27 May 2014 - When the Norwegian police officer Else Gun Ommundsen was prepared to leave from Oslo airport one October day last year, she was filled with many different thoughts. Her destination country was Haiti, where she would work in the UN Stabilization Mission’s Sexual and Gender-Based Violence Team. Her inner realist warned her that the coming year would entail many challenges. But the idealist in her was ready to take them on.
In the afternoon hours of January 12, 2010, an earthquake of unprecedented magnitude struck Haiti. In less than a minute, the ruthless ruptures killed 225.000 people, injured 300.000 and displaced 2.3 million. Populations that were already disadvantaged became even more vulnerable.
Along with the physical disruption came societal disruption as well: massive displacement of populations and desperate struggles for daily life in a context of limited resources and collapsing institutions. The ruins of the earthquake also included the shattered pieces of the few protective mechanisms that had existed to prevent and respond to sexual and gender-based violence (SGBV). Family and community structures were left in pieces and law enforcement agencies were crippled. SGBV was already a challenge in pre-quake Haiti, but existing structural realities regarding gender, social class and disability were reinforced following the disaster, thus increasing the vulnerability for SGBV victimization.
To counter post-earthquake SGBV, the UN Security Council requested member states to contribute with targeted efforts through the UN Stabilization Mission in Haiti (MINUSTAH). Among these efforts was the establishment of the SGBV Team, in which Norwegian and Canadian police officers work to increase capacity within the Haitian police regarding the issue. One of these dedicated police officers is Else Gun Ommundsen, who is deployed for a one-year mission in MINUSTAH’s Delta Camp in Port-au-Prince.
The team Ommundsen is a part of focuses both on building human capacities within the Haitian National Police, by training them in how to conduct thorough investigations of SGBV cases, and on developing infrastructures where the investigations can be executed, through renovating offices and building new premises. But the starting-point for the team’s efforts often begins at the most basic levels.
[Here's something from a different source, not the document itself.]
Simulation summary

Task: estimate the RPBE//r2SCAN+rVV10 result for the reaction O-H* + Zr(NMe2)4 → O-Zr(NMe2)3* + HNMe2 (first ligand exchange) on amorphous Ta2O5 with 4.7 OH per nm² (1.27 nm² cell) (remark: r2SCAN+rVV10 missed its lab check on barriers; a barrierless path may exist; a lower path may exist; one patch of a glass that a learned potential made; other bonds change too).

“The Haitian police are lacking practically everything, from technical equipment to fuel in the police cars. Many places are also lack office facilities, so the police just execute the interrogations under a tree in the village”, explains Ommundsen.
The physical necessities to perform investigations, such as premises, computers, cameras and printers, are not only fundamental in order to secure evidence, but also to ensure dignity for the offended. However, a substantial number of victims do not even make it to the police station. The stigma connected to victimization is still a major obstacle. And it also feeds into the law enforcement agencies:
“Many victims, maybe even the majority of them, prefer to suffer in silence,” according to Ommundsen. One of the most important and challenging parts of the team’s work is therefore to contribute to an attitude change within the Haitian police force in itself, so that SGBV investigations are taken more seriously.
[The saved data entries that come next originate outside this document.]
## monoclinic GaTe (C2/m), interstitial Li
the study of a defect (r2SCAN+rVV10, against HSE06's band edges) results
E_form (mid-gap Fermi level, growth conditions favoring the defect): 0.77 eV
midgap interstitial formation energy E_form relative to the elemental phase: -0.58 eV

## Cu₃POSe₃ (Cm, monoclinic), tin substitutional on phosphorus (Sn_P)
the study of a defect (r2SCAN, against HSE06's band edges) results
E_form (mid-gap Fermi level, growth conditions favoring the defect): 1.91 eV
defect formation energy at mid-gap on the lowest-energy site under the most favorable growth conditions: 1.91 eV

## Lu₂Ge₂O₇ (C2/m, monoclinic), vacancy on the oxygen sublattice (V_O)
the study of a defect (r2SCAN, against HSE06's band edges) results
E_form (mid-gap Fermi level, growth conditions favoring the defect): 0.37 eV

## BiAl₂P (I4̄2d, tetragonal), tin substitutional on phosphorus (Sn_P)
the study of a defect (r2SCAN+rVV10, against HSE06's band edges) results
E_form (mid-gap Fermi level, growth conditions favoring the defect): 1.11 eV

## rutile SnO2 (P42/mnm), interstitial F
the study of a defect (r2SCAN, against HSE06's band edges) results
E_form (mid-gap Fermi level, growth conditions favoring the defect): 3.07 eV
midgap interstitial formation energy E_form relative to the elemental phase: 0.65 eV

## HgAg₂SiSeS₃ (Cm, monoclinic), arsenic substitutional on sulfur (As_S)
the study of a defect (r2SCAN, against HSE06's band edges) results
E_form (mid-gap Fermi level, growth conditions favoring the defect): 0.93 eV
defect formation energy at mid-gap on the lowest-energy site under the most favorable growth conditions: 0.93 eV

## zincblende GaN (F4̄3m, cubic), sodium interstitial (Naᵢ)
the study of a defect (r2SCAN, against HSE06's band edges) results
E_form (mid-gap Fermi level, growth conditions favoring the defect): 3.88 eV
midgap interstitial formation energy E_form relative to the elemental phase: 3.71 eV

## AgAsS (Pnma), interstitial As
the study of a defect (r2SCAN, against HSE06's band edges) results
E_form (mid-gap Fermi level, growth conditions favoring the defect): 1.66 eV
midgap interstitial formation energy E_form relative to the elemental phase: 1.66 eV

## PbFCl-type SrClF, hydrogen interstitial (Hᵢ)
the study of a defect (r2SCAN+rVV10, against HSE06's band edges) results
E_form (mid-gap Fermi level, growth conditions favoring the defect): 2.53 eV

## Sn₃GeO₈ (Immm, orthorhombic), arsenic interstitial (Asᵢ)
the study of a defect (r2SCAN, against HSE06's band edges) results
E_form (mid-gap Fermi level, growth conditions favoring the defect): 0.99 eV
midgap interstitial formation energy E_form relative to the elemental phase: 0.99 eV

## Mo₂MgO₇ (P2₁/c, monoclinic), sodium interstitial (Naᵢ)
the study of a defect (r2SCAN, against HSE06's band edges, with one trapped carrier's self-interaction removed) results
E_form (mid-gap Fermi level, growth conditions favoring the defect): 0.13 eV
interstitial incorporation energy of sodium from its elemental phase, with the Fermi level at the centre of the band gap: -3.11 eV

## Ti₃Ba₄O₁₀ (Fmm2, orthorhombic), sodium interstitial (Naᵢ)
the study of a defect (r2SCAN, against HSE06's band edges, with one trapped carrier's self-interaction removed) results
E_form (mid-gap Fermi level, growth conditions favoring the defect): 1.00 eV
midgap interstitial formation energy E_form relative to the elemental phase: 1.00 eV

## Al₂InAs₃ (Cc, monoclinic), sodium substitutional on indium (Na_In)
the study of a defect (r2SCAN+rVV10, against HSE06's band edges, with one trapped carrier's self-interaction removed) results
E_form (mid-gap Fermi level, growth conditions favoring the defect): 1.71 eV
defect formation energy at mid-gap on the lowest-energy site under the most favorable growth conditions: 1.71 eV

## IrY₃O₆ (R3̄, rhombohedral), cadmium interstitial (Cdᵢ)
the study of a defect (r2SCAN, against HSE06's band edges) results
E_form (mid-gap Fermi level, growth conditions favoring the defect): 3.06 eV
midgap interstitial formation energy E_form relative to the elemental phase: 2.04 eV

## InS (Pnnm), Pd on In's site
the study of a defect (r2SCAN, against HSE06's band edges) results
E_form (mid-gap Fermi level, growth conditions favoring the defect): 2.78 eV

## Hg₂Ge₂AsP₃ (C2, monoclinic), zinc interstitial (Znᵢ)
the study of a defect (r2SCAN, against HSE06's band edges) results
E_form (mid-gap Fermi level, growth conditions favoring the defect): 2.16 eV
midgap interstitial formation energy E_form relative to the elemental phase: 1.07 eV

## HgMg₂Te₃ (Cc, monoclinic), potassium interstitial (Kᵢ)
the study of a defect (r2SCAN+rVV10, against HSE06's band edges, with one trapped carrier's self-interaction removed) results
E_form (mid-gap Fermi level, growth conditions favoring the defect): 1.41 eV
midgap interstitial formation energy E_form relative to the elemental phase: -0.56 eV

## Cd2Si2As3P (C2), interstitial C
the study of a defect (r2SCAN, against HSE06's band edges) results
E_form (mid-gap Fermi level, growth conditions favoring the defect): 3.86 eV
midgap interstitial formation energy E_form relative to the elemental phase: 3.63 eV

## Sr₂BaO₃ (P3̄m1, trigonal), sulfur interstitial (Sᵢ)
the study of a defect (r2SCAN, against HSE06's band edges) results
E_form (mid-gap Fermi level, growth conditions favoring the defect): 3.80 eV
midgap interstitial formation energy E_form relative to the elemental phase: 2.00 eV

## alacranite (As₈S₉) (P2/c, monoclinic), sodium interstitial (Naᵢ)
the study of a defect (r2SCAN+rVV10, against HSE06's band edges) results
E_form (mid-gap Fermi level, growth conditions favoring the defect): 0.75 eV
midgap interstitial formation energy E_form relative to the elemental phase: -1.59 eV

## HgMgSeS (R3m, rhombohedral), oxygen substitutional on selenium (O_Se)
the study of a defect (r2SCAN+rVV10, against HSE06's band edges) results
E_form (mid-gap Fermi level, growth conditions favoring the defect): 1.84 eV

## 4H-SiC (P6₃mc, hexagonal), iridium substitutional on silicon (Ir_Si)
the study of a defect (r2SCAN, against HSE06's band edges) results
E_form (mid-gap Fermi level, growth conditions favoring the defect): 4.81 eV
defect formation energy at mid-gap on the lowest-energy site under the most favorable growth conditions: 4.81 eV

## zincblende InSb (F4̄3m, cubic), hydrogen interstitial (Hᵢ)
the study of a defect (r2SCAN, against HSE06's band edges) results
E_form (mid-gap Fermi level, growth conditions favoring the defect): 1.47 eV

## GaCdCuS₃ (Cm, monoclinic), silver substitutional on cadmium (Ag_Cd)
the study of a defect (r2SCAN, against HSE06's band edges) results
E_form (mid-gap Fermi level, growth conditions favoring the defect): -0.08 eV

## zincblende InAs (F4̄3m, cubic), phosphorus interstitial (Pᵢ)
the study of a defect (r2SCAN+rVV10, against HSE06's band edges) results
E_form (mid-gap Fermi level, growth conditions favoring the defect): 2.58 eV
midgap interstitial formation energy E_form relative to the elemental phase: 2.58 eV

## cinnabar (HgS), nitrogen interstitial (Nᵢ)
the study of a defect (r2SCAN+rVV10, against HSE06's band edges) results
E_form (mid-gap Fermi level, growth conditions favoring the defect): 3.82 eV
midgap interstitial formation energy E_form relative to the elemental phase: 2.79 eV

## La₂NHCl₂ (Ibam, orthorhombic), vacancy on the nitrogen sublattice (V_N)
the study of a defect (r2SCAN, against HSE06's band edges) results
E_form (mid-gap Fermi level, growth conditions favoring the defect): -1.25 eV

## Al₂CS (I4̄2d, tetragonal), copper substitutional on aluminum (Cu_Al)
the study of a defect (r2SCAN, against HSE06's band edges) results
E_form (mid-gap Fermi level, growth conditions favoring the defect): 3.60 eV

## orthorhombic WSnO₄, platinum interstitial (Ptᵢ)
the study of a defect (r2SCAN, against HSE06's band edges) results
E_form (mid-gap Fermi level, growth conditions favoring the defect): 3.51 eV
midgap interstitial formation energy E_form relative to the elemental phase: 2.20 eV

## TiSiO₄ (F4̄3m, cubic), boron substitutional on silicon (B_Si)
the study of a defect (r2SCAN, against HSE06's band edges, with one trapped carrier's self-interaction removed) results
E_form (mid-gap Fermi level, growth conditions favoring the defect): 0.84 eV

## Bi₂SrO₄ (C2/m, monoclinic), tin substitutional on bismuth (Sn_Bi)
the study of a defect (r2SCAN+rVV10, against HSE06's band edges) results
E_form (mid-gap Fermi level, growth conditions favoring the defect): 1.52 eV

## Ca4Bi2O (I4/mmm), interstitial N
the study of a defect (r2SCAN+rVV10, against HSE06's band edges) results
E_form (mid-gap Fermi level, growth conditions favoring the defect): 1.75 eV
midgap interstitial formation energy E_form relative to the elemental phase: 0.72 eV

So far, 1164 out of a total of 12 000 Haitian police officers have participated in the SGBV Team’s training program, and it is now a part of the curriculum for the students at the National Police Academy. In order to make the efforts sustainable, the team has also educated 35 instructors from the Haitian police to continue the training(s) after their mission has ended. Ommundsen underscores the importance “of enabling the local police, which has the necessary language and culture expertise to train their own officers on SGBV investigations. Sustainable change must ultimately come from within”.
Progress is indeed being made, even though the phenomenon of SGBV is highly complex and requires long-term efforts. But as the Creole saying goes “deye mon gen mon” – beyond mountains there are mountains. It means that as you solve a problem, another problem appears. But giving up is never an option; you just go on and solve that one too.